U.S. Court of Federal Claims
A term to know.
The Court is officially located in Washington, D.C., but it hears cases all over the country. This Court handles most cases in which the United States or any of its branches, departments, or agencies is named the defendant. The court has jurisdiction over suits involving a monetary claim against the United States based on the U.S. Constitution, federal laws, executive regulations, or express or implied contract with the government.

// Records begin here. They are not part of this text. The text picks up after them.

First-principles data

Within r2SCANh, a W_Ta center in Ta2VO6 (space group P42/mnm, No. 136) (1 of 8 replaced) (remark: not the ground state) is found to have a computed widest gap near the Fermi level of 0.747 eV, a computed gap between filled and empty levels of 0.747 eV, a net spin moment of the cell of 11 μB and a largest spin moment on one atom of 2.511 μB.
A neutral As vacancy in Rb2AsP2 (space group Fmmm) (30-atom cell) was studied in DFT (LDA) (remark: doubtful: the moment doesn't fit the electron count, so bands are partly filled on this k-mesh), where its computed widest gap near the Fermi level equals 0.225 eV and its computed gap between filled and empty levels equals 0.000 eV.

## Rh₂OS₂ (P3₂21, no. 154)
r2SCAN+rVV10 results
calculated smallest valence-to-conduction band separation at the same k-point: 0.94 eV

## NaMnFeO₃ (P1, no. 1)
r2SCAN+U results
crystallographic density Dx: 3.76 g/cm³

## FeBe2B2 (Pnnm)
DFT (r2SCAN) results
ΔEf: 0.12 eV atom⁻¹

## NbV3Cr4Al4 (P-3m1), (0001) surface
DFT (r2SCAN) results
surface formation energy: 2.16 J m-2

## YPt₃In (P3̄1c, no. 163)
DFT (r2SCAN) results
net spin moment: 0.00 μB per atom

## lithium iron(III) pyrophosphate (LiFeP₂O₇) (C2, no. 5)
r2SCAN+U results
mean atomic volume: 10.6 Å³/atom
lab value: LiFeP2O7 (P21): volume 11.60 Å³/atom (diffraction)

## SnSiSe₃ (Cc, no. 9)
rev-vdW-DF2 results
ΔEf: -0.38 eV atom⁻¹

## Cu₅FeO₄ (I4̄m2, no. 119)
hybrid DFT (HSE06) results
maximum magnetic moment on an individual atom: 3.79 μ_B
μ0M: 0.00 T
energy of the lowest non-ferromagnetic order relative to the ferromagnetic state: -4 meV per magnetic atom

## SrFe6Sb (P-1)
DFT (r2SCAN) results
maximum magnetic moment on an individual atom: 2.95 μ_B
magnitude of the spin polarization at the Fermi level: 65 %

## molybdenum tribromide (MoBr₃) (P6₃/mcm, no. 193)
r2SCAN+U+rVV10 results
calculated smallest valence-to-conduction band separation at the same k-point: 3.32 eV

## strontium zirconium oxide (SrZrO₃) (C2/c, no. 15)
DFT (r2SCAN) results
calculated band gap: 4.29 eV

## ZnPtO2 (Pc)
DFT (r2SCAN) results
ΔEf: -1.00 eV atom⁻¹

DFT results

Within r2SCAN+rVV10, Y5Zn2Bi (space group I4/mcm) is found to have a volume of 26.5 Å³ per atom.
Sc2Zr3N4 (space group P-3m1) was studied in r2SCAN+rVV10, where its volume equals 13.1 Å³ per atom.
Within DFT (r2SCAN), AlSiPo (space group R-3m) is found to have a volume of 29.4 Å³ per atom.
FeAs (iron monoarsenide) (space group P63/mmc) was studied in DFT (r2SCAN), where its volume equals 15.1 Å³ per atom. When FeAs (Pnma) is measured, the volume is 13.81 Å³/atom (diffraction).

Calculated properties

| crystal | space group | system | theory | remark | result |
|---|---|---|---|---|---|
| Hf4S2Se5Te | Pm | neutral Te vacancy, 48-atom cell | r2SCAN+D3(BJ) | doubtful | total spin magnetic moment of the cell 0.480 μB; largest local spin magnetic moment μ_spin 0.070 μB |
| Al4As2GaN3 | P1, #1 | - | LDA | doubtful: it includes the strain energy of another functional's geometry | formation enthalpy -0.87 eV atom⁻¹ |
| Pt5Zn | P4/mmm, #123 | Pd-on-Pt substitution (site 2 of 3), 1/20 substitution | SG4 | - | density of electronic states g(E) within roughly 0.4 eV on either side of the Fermi level 1.064 states/eV per atom |
| In5P3As2 | C2/m | Ge substituting for P (site 2 of 2), 1 in 9 | LDA | - | density of electronic states g(E) within roughly 0.4 eV on either side of the Fermi level 0.481 states/eV per atom |
| CrI6LiRb2 | - | (10-10) slab, roughly 14 angstroms thick, using the ordered phase's crystallographic axes, outermost iodine atoms replaced by chlorine | HSE03 | - | calculated energy band gap 1.89 eV |
| BaPtSrZn | R3m, #160 | (11-20) face, 4.4 Å thin film | rMS-RPBEl | doubtful: it includes the strain energy of another functional's geometry | γ_surf 0.45 J m-2 |
| Ge2Ti3 | P4/mbm, #127 | (100) face, 6.7 Å thin film | WC | - | density of electronic states g(E) within roughly 0.2 eV on either side of the Fermi level 1.336 states/eV per atom |
| PdGaF6 | P-1 | - | PBEsol | - | Debye characteristic temperature from elastic data 344.6 K |
| Ca2Sr5 | C2/c, #15 | (001) face, 10.6 Å thin film | SOGGA | doubtful: it includes the strain energy of another functional's geometry | γ_surf 0.51 J m-2 |
| Au5Cu | P-62m, #189 | (10-10) face, 17.0 Å thin film | WC | - | workfunction 5.08 eV |
| InPO4 | I-4 | (100) surface, 5.2 Å film | PBEsol | - | E_vac − E_VBM 8.12 eV |
| C3N4Nb4Ta3 | P3m1, #156 | O-on-N substitution (site 2 of 4), with 8.33% oxygen | PBEsol | - | density of electronic states g(E) within roughly 0.4 eV on either side of the Fermi level 0.423 states/eV per atom |
| RuCoAl | F-43m | neutral Al vacancy, 24-atom cell, from the pure elements | r2SCAN | doubtful: it includes the strain energy of another functional's geometry | ΔEf 2.07 eV |
| GaPtZr4 | I422, #97 | (100) face, 6.7 Å thin film | r2SCAN | - | calculated energy band gap 0.00 eV |
| B2Nb3 | P4/mbm, #127 | Sn-on-Nb substitution (6-fold site), 1/18 substitution | r2SCAN+SOC | - | density of electronic states g(E) within roughly 0.4 eV on either side of the Fermi level 0.321 states/eV per atom |
| ordered Ge0.5Si0.5C | Ama2, #40 | (100) face, 13.2 Å thin film | rMS-RPBEl | - | workfunction 4.57 eV |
{"formula": "Cu2 Hg1 S2 Se2 Sn1", "sg": "Fmm2", "xc": "PET-OMat-S (machine-learned potential)", "volume [Å³/atom]": 23.6}
{"formula": "P1 Rh1 Th1", "sg": "F-43m", "xc": "MACE-MPA-0 (machine-learned potential)", "volume [Å³/atom]": 21.4}
{"formula": "Sn7Ge6Si", "sg": "R3m", "xc": "PET-MAD-S 1.6 (machine-learned potential)", "volume [Å³/atom]": 28.8}
{"formula": "Cu3 Ta1", "sg": "Pmmn", "xc": "PBEsol", "volume [Å³/atom]": 12.9}
{"formula": "AgInSn", "sg": "F-43m", "xc": "r2SCAN", "volume [Å³/atom]": 24.6}
{"formula": "FeCo2Ni9", "sg": "P4/mmm", "case": "at 4 GPa", "xc": "SevenNet-0 (machine-learned potential)", "volume [Å³/atom]": 10.7}
{"formula": "NbRu3O8", "sg": "C2/m", "case": "-1% biaxial strain in the (001) plane", "xc": "r2SCAN", "volume [Å³/atom]": 10.8}
{"formula": "Na2InAlS4", "sg": "I-4", "xc": "vdW-DF3-opt2", "volume [Å³/atom]": 24.3}
{"formula": "Sn2 Te3", "sg": "P1", "xc": "PBEsol", "volume [Å³/atom]": 30.8}
{"formula": "Ni2O3 (nickel sesquioxide)", "sg": "Cmcm", "xc": "PBEsol", "volume [Å³/atom]": 8.5}
{"formula": "Mg2 O3 Te2 Zn3", "sg": "P1", "xc": "HSE06", "volume [Å³/atom]": 17.4}
{"formula": "MoNbCSi", "sg": "R3m", "case": "at 3 GPa", "xc": "MACE-MPA-0 (machine-learned potential)", "volume [Å³/atom]": 13.1}
{"formula": "Be2 Na1 P3 Zn2", "sg": "R3m", "case": "R3m ordered phase, 67% dissimilar pairs", "xc": "HSE06", "volume [Å³/atom]": 16.8}
{"formula": "Al4 As1 B1 N4", "sg": "R3m", "xc": "MACE-MPA-0 (machine-learned potential)", "volume [Å³/atom]": 12.1}
{"formula": "RbNa2VO4", "sg": "I-42m", "xc": "PET-MAD-S 1.6 (machine-learned potential)", "volume [Å³/atom]": 15.6}
{"formula": "Ag2 Ba1 Cu2 Eu1 Ge4", "sg": "C222", "case": "uniaxial [001] strain of -1%", "xc": "PBEsol", "volume [Å³/atom]": 19.7}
With TASK, we obtain for near-interface oxygen vacancy in a-Al₂O₃/a-SiO₂ (site in the amorphous Al₂O₃ film, 1.2 Å off interface 2, CN = 2 (Al)) (remark: one site in one model; a metastable level in HSE06; the same calculation in HSE06 missed its lab check) a +1/0 CTL referenced to the VBM of amorphous Al₂O₃ of 1.88 eV. Calculations on near-interface oxygen vacancy in a-Al₂O₃/a-InGaZnO₄ (distance to interface 1 = 2.4 Å, in a-InGaZnO₄, nearest neighbors 2 × Ga, 1 × Zn) with DFT-HSE06 (remark: one site in one model; one charge is only metastable; the glass itself may hold the carrier; a nearby site is lower; a lower state of another sort isn't counted; not converged with the cell's size; a lower structure may be missing; this method missed its lab check) yield a +2/0 CTL referenced to the VBM of amorphous Al₂O₃ of 2.25 eV and a thermodynamic transition level (+2/0), energy below the conduction band minimum of amorphous Al₂O₃ of 3.19 eV. With DFT-HSE06, we obtain for near-interface oxygen vacancy in a-Al₂O₃/a-In₃GaZn₂O₈ (distance to interface 2 = 0.4 Å, in a-Al₂O₃, nearest neighbors 2 × Al, 2 × Zn) (remark: one site in one model; one charge is only metastable; a lower structure may be missing; this method missed its lab check) a +2/0 CTL referenced to the VBM of amorphous Al₂O₃ of 3.83 eV and a thermodynamic transition level (+2/0), energy below the conduction band minimum of amorphous Al₂O₃ of 1.61 eV. With DFT-HSE06, we obtain for near-interface oxygen vacancy in a-HfO₂/a-Al₂O₃ (distance to interface 2 = 0.5 Å, in a-HfO₂, nearest neighbors 1 × Al, 3 × Hf) (remark: one site in one model; a metastable level; this method missed its lab check) a 0/-1 CTL referenced to the VBM of amorphous Al₂O₃ of 4.58 eV and a thermodynamic transition level (0/-1), energy below the conduction band minimum of amorphous Al₂O₃ of 0.86 eV.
{"compound": "Al3GaSb4", "space_group": "P-43m", "method": "MS2", "remark": "doubtful: it includes the strain energy of another functional's geometry", "mixing energy relative to GaSb and AlSb in the F-43m structure [meV/atom]": 1.899}
{"compound": "AlGa3Sb4", "space_group": "P-43m", "method": "LDA", "remark": "doubtful: it includes the strain energy of another functional's geometry", "mixing energy relative to GaSb and AlSb in the F-43m structure [meV/atom]": 2.716}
Calculations on a neutral Bi vacancy (site 1 of 3) in Bi3SbTe6 (Cm, no. 8) (30 atoms per supercell, pure elements as reference) with PET-MAD-S 1.6+D3(BJ) (machine-learned potential) yield a defect formation enthalpy ΔH_f of 2.35 eV.
With rev-vdW-DF2, we obtain for the (010) surface of Sn2Ge4Se3Te3 (Cm) (6.3 Å film) an E_vac − E_VBM of 4.89 eV.
Calculations on the Sn4Cu (110) surface (Ccce, no. 68) (film 11.1 angstroms in thickness) with revPBE yield a work function of 3.93 eV.
With DFT (PBEsol), we obtain for a N dopant on an O site (site 2 of 7) in orthorhombic Ti2La2O7 (Cmc2_1, no. 36) (7.14% N doping) a lattice parameter a of 3.929 Å, a b of 25.48 Å, a cell parameter along the c axis of 5.499 Å, a mean nearest-neighbor distance d_NN of the dopant site of 1.917 Å and a volume change per atom of 0.618 %.
Calculations on beta-FeB (Pnma, no. 62) with DFT-LDA yield a mean density of states in a window of roughly ±0.2 eV centred on E_F of 0.832 states/eV per atom, a spin polarisation near the Fermi level of -77.27 % and a largest single-site spin moment (m_max) of 1.112 μ_B. In experiments on FeB (Pnma), the ordered moment is 1.1 μB (for Fe, 4 K, magnetisation).
With DFT (PBE), we obtain for a 2D slab of ordered Hf0.5Ti0.5GeTe4 an enthalpy of formation of -0.41 eV/atom.
With LDA (VWN), we obtain for the layered MoLiO2 (11-20) surface (R-3m, no. 166) (film 8.3 angstroms in thickness) (remark: doubtful: it includes the strain energy of another functional's geometry) a surface energy σ of 2.08 J m-2.
With DFT (PBEsol), we obtain for Ru4HfSrSi4 (C2/m, no. 12) (remark: without LO-TO splitting) a top zone-centre optical mode of 430 cm^-1.
With HSE06@PBE, we obtain for a 2D slab of MoSeTe (P-3m1, no. 164) (layer count 2) a computed band gap of 1.04 eV.
Calculations on a neutral Li-on-V antisite in Li2VO2 (C2/m) (30-atom cell) with DFT (PBEsol) yield an average outward displacement of the defect's nearest neighbors of 0.022 Å and a greatest distance moved by any host atom of 0.121 Å.
Calculations on La3Ca4Sr (Im-3m, no. 229) with DFT (r2SCAN) yield an enthalpy of formation of 0.10 eV/atom.
With DFT (PBE), we obtain for a Co dopant on a Fe site (site 3 of 4) in Ni2Fe3 (P4/mmm, no. 123) (16.7% Co doping) a mean density of states in a window of roughly ±0.4 eV centred on E_F of 0.916 states/eV per atom, a spin polarisation near the Fermi level of -26.55 %, a net μ_spin per cell of 16.38 μ_B and a largest single-site spin moment (m_max) of 2.511 μ_B.
Calculations on the Mo2C (010) surface (Pbcn, no. 60) (film 6.1 angstroms in thickness) with DFT (PBE) yield an average nearest-neighbor distance of 2.075 Å, a height difference between the highest and lowest nuclei in the film of 4.638 Å and a minimum distance between any two atoms of 2.038 Å.
With MS2, we obtain for the CuLaOTe (100) surface (P4/nmm, no. 129) (film 8.3 angstroms in thickness) an E_vac − E_VBM of 3.11 eV.
With DFT (PBE), we obtain for a Pb dopant on a Bi site in AlFe2BiO6 (R3, no. 146) (on 1 of 4 sublattice sites) a lattice parameter a of 5.226 Å, a cell parameter along the c axis of 14.25 Å, an average nearest-neighbor distance at the 6-coordinate dopant site of 2.541 Å and a volume change per atom of -0.319 %.
With HSE06@PBE, we obtain for Rb3KSeS4 (R3m, no. 160) a computed band gap of 1.86 eV.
First-principles data

CuSn₃Zr₅ in P6₃/mcm, No. 193, Cu_Sn–Sn_Cu double antisite, charge: 0 by r²SCAN -> swap energy ΔE_swap for two nearby atoms 1.47 eV
wurtz-kesterite Ag₂S₄SiZn, Ag_Zn–Zn_Ag double antisite, charge: 0 by r²SCAN -> swap energy ΔE_swap for two nearby atoms 0.52 eV
Mo₃S₄ in P-1, No. 2, Mo_S–S_Mo double antisite, charge: 0 by r²SCAN (remark: ends as another defect, in which an exchanged atom lies far from the site that it was given) -> swap energy ΔE_swap for two nearby atoms 4.12 eV
Cu5Sn2S7 in C2, Cu and Sn on each other's sites, charge: 0 by r²SCAN -> swap energy ΔE_swap for two nearby atoms 1.02 eV
Ba₃Lu₄O₉ in R3, No. 146, Ba_Lu–Lu_Ba double antisite, charge: 0 by r²SCAN -> swap energy ΔE_swap for two nearby atoms 1.94 eV
O₆RhScSr₃ in R-3c, No. 167, Rh_Sc–Sc_Rh double antisite, charge: 0 by r²SCAN -> swap energy ΔE_swap for two nearby atoms 2.14 eV
MgO₂Zn in P3m1, No. 156, Mg_Zn–Zn_Mg double antisite, charge: 0 by r²SCAN -> swap energy ΔE_swap for two nearby atoms -0.01 eV
Au₂PbY₂ in P4₂/mnm, No. 136, Au_Pb–Pb_Au double antisite, charge: 0 by r²SCAN -> swap energy ΔE_swap for two nearby atoms 1.13 eV
Na₂PdS₂ in Cmc2₁, No. 36, Na_Pd–Pd_Na double antisite, charge: 0 by r²SCAN -> swap energy ΔE_swap for two nearby atoms 2.04 eV
wolframite-type gallium orthoniobate, Ga_Nb–Nb_Ga double antisite, charge: 0 by r²SCAN -> swap energy ΔE_swap for two nearby atoms 0.87 eV
AgAs₂Tb in Pnma, No. 62, Ag_As–As_Ag double antisite, charge: 0 by r²SCAN -> swap energy ΔE_swap for two nearby atoms 2.30 eV
geversite (platinum diantimonide), Pt_Sb–Sb_Pt double antisite, charge: 0 by r²SCAN -> swap energy ΔE_swap for two nearby atoms 3.79 eV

DFT results

Task: estimate the r2SCAN+rVV10 result for the (011) surface of SrAu2SnS4 (I222) (ending in half a plane of Sr over S).
Answer: theoretical forbidden gap width at the crystal surface 1.05 eV

Q: What does r2SCAN+rVV10 with HSE06 band edges give for a magnesium-on-indium antisite defect (Mg_In) in tetragonal magnesium indium aluminum telluride MgInAlTe₄ (I4̄) (remark: further charges may be stable)?
A: The (0/-) acceptor level above the valence band is 0.46 eV and the (0/-) acceptor level below the conduction band is 1.72 eV.

Q: What does r2SCAN with HSE06 band edges give for silicon-site arsenic (As_Si) in cubic ruthenium hafnium silicide Ru₂HfSi (Fm3̄m) (growth conditions most conducive to defect formation)?
A: The E_form (EF at midgap) is 0.99 eV.

Q: What does DFT-r2SCAN give for the (100) surface of tetragonal FeO₆PdTe (P4₂nm) (O termination above 2 O, from the bulk band edges)?
A: The electron affinity is 6.59 eV.

Task: estimate the DFT-HSE06 result for the (011) surface of beta-B₃Si (2 B termination above B3Si, from the bulk band edges).
Answer: electron affinity 4.53 eV

Task: estimate the r2SCAN+rVV10 result for a neutral selenium vacancy (V_Se) in monoclinic Sb₂Se₃ (C2/m) (under Se-rich conditions, 4i site with fractional coordinates 0.28, 0, 0.35).
Answer: E_form 1.29 eV

Q: What does DFT-r2SCAN give for the (011) surface of orthorhombic BCuSSe (I2₁2₁2₁) (S termination above B, from the bulk band edges)?
A: The ionization potential is 5.52 eV.

Task: estimate the DFT-HSE06 result for the (010) surface of monoclinic CsS₂Sb (P2₁/c) (S termination above Sb, from the bulk band edges).
Answer: electron affinity 3.49 eV

Q: What does DFT-r2SCAN give for the (110) surface of orthorhombic barium calcium gallium oxide BaCaGa₄O₈ (Imm2) (O termination above GaO)?
A: The mean surface excess energy per unit area is 1.34 J m-2, the energy of filled surface states above the top of the valence band is 1.21 eV, the unoccupied surface-state position below the conduction band edge is 0.24 eV and the azimuthally averaged mean surface stress (tensile > 0) is 1.4 N/m.

Task: estimate the DFT-HSE06 result for orthorhombic C₁₈H₁₀FeN₆Pd (Pnnm).
Answer: theoretical Eg (monolayer) 3.19 eV

Task: estimate the DFT-r2SCAN result for a chemically disordered alloy of BeS₁₋ₓSeₓ (x = 0.108) (F4̄3m).
Answer: formation energy from the elements -1.19 eV/atom

Task: estimate the DFT-HSE06 result for the silver-vacancy pair (Ag_Cd–V_Cd) in zinc-blende CdTe (remark: Ag_Cd–v_Cd can rearrange into a lower defect; shallow levels aren't counted).
Answer: upper limit of the stable charge-state range 0 e

Q: What does DFT-r2SCAN give for the (010) surface of orthorhombic SSc₄Se₃ (Cmmm) (Sc₂SeS termination above Sc)?
A: The work function Φ is 2.78 eV.

Task: estimate the r2SCAN+U result for the (021) surface of RbMnCl3·2H2O (P-1) (ending in ClH over RbMnClH2O2, from the bulk band edges).
Answer: ionization potential 6.31 eV

Task: estimate the r2SCAN+U result for the (010) surface of monoclinic Na₂O₈P₂V (P2₁/c) (O termination above Na).
Answer: Δz of surface O (positive away from the slab center) -0.06 Å

Q: What does DFT-r2SCAN give for the (001) surface of LaRu2Al2B (P4/mmm) (ending in half a plane of La over Al)?
A: The Δz of surface La (positive away from the slab center) is -0.32 Å.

Computed values

Calculations on KSnBrF2 (space group P21/m) with r2SCAN+rVV10 yield a principal component of the electric field gradient at the potassium site of 1.79 ×10²¹ V/m², a quadrupole asymmetry parameter for potassium of 0.45, an unsigned quadrupole coupling constant (QCC) of K of 2.61 MHz, a highest K NQR frequency of 1.35 MHz, a principal component of the electric field gradient at the tin site of -21.8 ×10²¹ V/m² and a quadrupole asymmetry parameter for tin of 0.23. With r²SCAN, we obtain for LiRuO4 (space group Cmcm) a total magnetic moment per atom of 0.2 μ_B/atom. Calculations on C2H6ClN5 (space group P212121) with r2SCAN+rVV10 yield a m*_h,b of 3.3 m₀, a m*_h,a of 12 m₀ and an effective hole mass along the crystallographic c axis of 16 m₀. With r²SCAN, we obtain for Ti5MnGa2 (space group I4/mmm) a Mn atomic magnetic moment μ(Mn) of -1.93 μ_B. Calculations on FePt2O6 (space group P-31m) with r²SCAN yield a plasma frequency of 1.03 eV, an rms electron group velocity at E_F of 1.09 ×10⁵ m/s, a resistivity–mean free path product (ρλ) of 54.8 ×10⁻¹⁶ Ω m², a lowest free-carrier plasma energy of 0.91 eV, a largest intraband plasma frequency of 1.24 eV and a best-axis ρλ of 38.6 ×10⁻¹⁶ Ω m². With r2SCAN+U+rVV10, we obtain for NiZrBr6 (space group P-31m) a ⟨V_Bader⟩(Ni) of 11.1 Å³, a ⟨V_Bader⟩(Zr) of 12.5 Å³ and a ⟨V_Bader⟩(Br) of 35.1 Å³. With r2SCAN+rVV10, we obtain for CsSbCl4 (space group C2/m) a nearest-neighbour bond length d(Sb–Cl) of 2.42 angstrom and a nearest-neighbour bond length d(Cs–Cl) of 3.43 angstrom. With r2SCAN+rVV10, we obtain for La6As5 (space group C2/m) an elastic constant C11 of 101 GPa, an elastic constant C12 of 29.3 GPa, an elastic constant C13 of 41.7 GPa, an elastic constant C22 of 102 GPa, an elastic constant C23 of 41.5 GPa and an elastic constant C33 of 91.8 GPa. Calculations on PrHAt2 (space group R3m) with r2SCAN+rVV10 yield an E_f of -1.3 eV/atom. With r²SCAN, we obtain for SrLa2Cu2 (space group P4/mbm) an interband part of Im ε(ω) at a photon energy of 0.5 eV of 81, an interband part of Im ε(ω) at a photon energy of 0.75 eV of 42, an interband part of Im ε(ω) at a photon energy of 1 eV of 35, an interband part of Im ε(ω) at a photon energy of 1.25 eV of 28, an interband part of Im ε(ω) at a photon energy of 1.5 eV of 24 and an interband part of Im ε(ω) at a photon energy of 2 eV of 13. With r2SCAN shifted to the HSE06 gap, we obtain for KAu(IO3)4 (space group P1) a n_∞ of 2.02, an ion-clamped dielectric constant of 4.09, a refractive index at a wavelength of 589 nm of 2.09, a double refraction at long wavelengths of 0.212, a Δn at 589 nm of 0.246 and a V-number of 19. Calculations on CaSc2 (space group P4/nmm) with r²SCAN yield an average partial charge on calcium by Bader partitioning of 0.98 e and an average partial charge on scandium by Bader partitioning of -0.49 e. Calculations on La3Cu4P4 (space group Immm) with r²SCAN yield an average volume per atom of 18 Å³/atom. With r²SCAN, we obtain for NiRh6Pt (space group C2/m) an average volume per atom of 14 Å³/atom. With r2SCAN+rVV10 shifted to the HSE06 gap, we obtain for Tl3Y2USe6 (space group C2/m) a calculated absorption edge offset above E_g of 0.01 eV, a photon energy at which the direct absorption coefficient reaches 10 μm⁻¹ of 1.74 eV, an α_dir(589 nm) of 8.4 per μm and an ideal solar cell efficiency for a 0.5 μm thick absorber with direct absorption only of 29.5 %. With r²SCAN, we obtain for RbTlAgF6 (space group C2) a valence band effective density of states N_v at room temperature of 9.8e+20 per cm³, a VB1–VB2 splitting in the spin channel of the VBM of 0.24 eV and an absolute VBM↑–VBM↓ separation of 0.08 eV.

Simulation summary

Compound  Space group  Theory  Wavelength (dip in reflectance) [nm]  Reflectance (dip in reflectance) [%]
Sc4SiPTe2  P2/m  DFT (r2SCAN)  480  35
Y3Cu4Si4  Immm  DFT (r2SCAN)  550  45
HfRuSi2  Immm  DFT (r2SCAN)  450  40
Ca2YSe3  P-3m1  r2SCAN+rVV10  590  4
Ba2AgSb  Amm2  r2SCAN+rVV10  610  30
MgTiIrCu  F-43m  DFT (r2SCAN)  440  42
Hf3FeRu4  P4/mmm  DFT (r2SCAN)  440  50
TaRuZn  Cmcm  DFT (r2SCAN)  670  45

HSE06 predicts that pyrochlore Gd<sub>2</sub>Mn<sub>2</sub>O<sub>7</sub> has a maximum absolute site-projected moment within Gd spheres of 6.82 μ_B and a maximum absolute site-projected moment within Mn spheres of 2.74 μ_B.

HSE06 predicts that BaCuFeAmO<sub>5</sub> [P4mm, #99] has a maximum absolute site-projected moment within Am spheres of 5.50 μ_B, a maximum absolute site-projected moment within Fe spheres of 3.75 μ_B, a maximum absolute site-projected moment within Cu spheres of 0.68 μ_B and a maximum absolute site-projected moment within O spheres of 0.23 μ_B.

HSE06 predicts that CsFeInF<sub>6</sub> (cesium iron indium fluoride) [C2, #5] has a maximum absolute site-projected moment within Fe spheres of 3.51 μ_B.

HSE06 gives Sr2PdRhO6 [C2/m] a maximum absolute site-projected moment within Rh spheres of 0.58 μ_B.

HSE06 predicts that Lu<sub>2</sub>Cu(SO<sub>4</sub>)<sub>2</sub>(TeO<sub>3</sub>)<sub>2</sub> [P-1, #2] has a maximum absolute site-projected moment within Cu spheres of 0.76 μ_B.

HSE06 predicts that Ba<sub>3</sub>Y<sub>2</sub>TcO<sub>9</sub> (barium yttrium technetium oxide) [P-3m1, #164] has a maximum absolute site-projected moment within Tc spheres of 0.54 μ_B.

HSE06 gives CeTiO<sub>3</sub>Cl [C2/m, #12] a maximum absolute site-projected moment within Ce spheres of 0.92 μ_B.

HSE06 gives RbLuNiO<sub>3</sub> (rubidium lutetium nickel oxide) [Cmcm, #63] a maximum absolute site-projected moment within Ni spheres of 1.58 μ_B.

CdZnLi$_{2}$P$_{2}$ (P-4m2), uniaxial [100] strain of +2% by CHGNet 0.3.0 (machine-learned potential) → mean atomic volume 18 Å³/atom
Nb$_{2}$SrBaO$_{6}$ (Fm-3m), under biaxial strain of +1% in the (001) plane by PBE → electronic density of states near the Fermi level (within about 0.2 eV) 0.243 states/eV per atom
HgCd$_{4}$S$_{2}$Te$_{3}$ (Cm), under biaxial strain of +2% in the (100) plane by MACE-MPA-0 (machine-learned potential) → mean atomic volume 33 Å³/atom
Ti$_{4}$CN$_{2}$ (I4/mmm) by PET-MAD-S 1.6 (machine-learned potential) (remark: without LO-TO splitting) → highest Γ-point phonon frequency 704 cm⁻¹
YF$_{3}$ (Pnma) by PET-OMAD-S (machine-learned potential) (remark: doubtful: it relaxed to a cell whose proportions differ from the given one's by over 8%) → mean atomic volume 12 Å³/atom [experiment: volume 11.95 Å³/atom (diffraction)]
tetragonal Sn2GaNbO6 (P4/mmm, no. 123) by SevenNet-l3i5 (machine-learned potential) → mean atomic volume 13 Å³/atom
Cd2ZnTe3 (I-4m2), at 2 GPa by PBEsol → lattice parameter along the a axis 4.425 Å, c 18.86 Å, crystal density 6.054 g/cm^3, ⟨d$_{NN}$⟩ 2.691 Å, shortest Te–neighbor distance in the first coordination shell 2.621 Å, maximum distance from Te to its first-shell neighbors 2.765 Å
LiBS$_{2}$ (R3m), at a pressure of 6 GPa by PBE0@PBE → calculated direct gap E$_{g}$,dir 3.159 eV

The typical cases handled by the Court are those involving: compensation for confiscated property, refunds of federal taxes, military and civilian pay and allowance, damages due to breach of government contracts, or alleged governmental infringement or misinterpretation of private patents, trademarks, copyrights, or licenses. The Court also has jurisdiction over certain Indian suits and cases transferred from the Indian Claims Commission. Congress can also send private bills to the Court to determine whether or not an issue has a genuine legal or equitable claim for relief (e.g., reparations for Japanese Internment). However, the Court does not have jurisdiction over monetary claims made by pension funds or claims based on foreign treaties.
The Court’s 16 judges are appointed by the President and confirmation by the Senate to serve a term of 15 years. All of the Court’s judgments are final on both the claimant and the United States, but each party retains the right to appeal the ruling to the United States Court of Appeals for the Federal Circuit.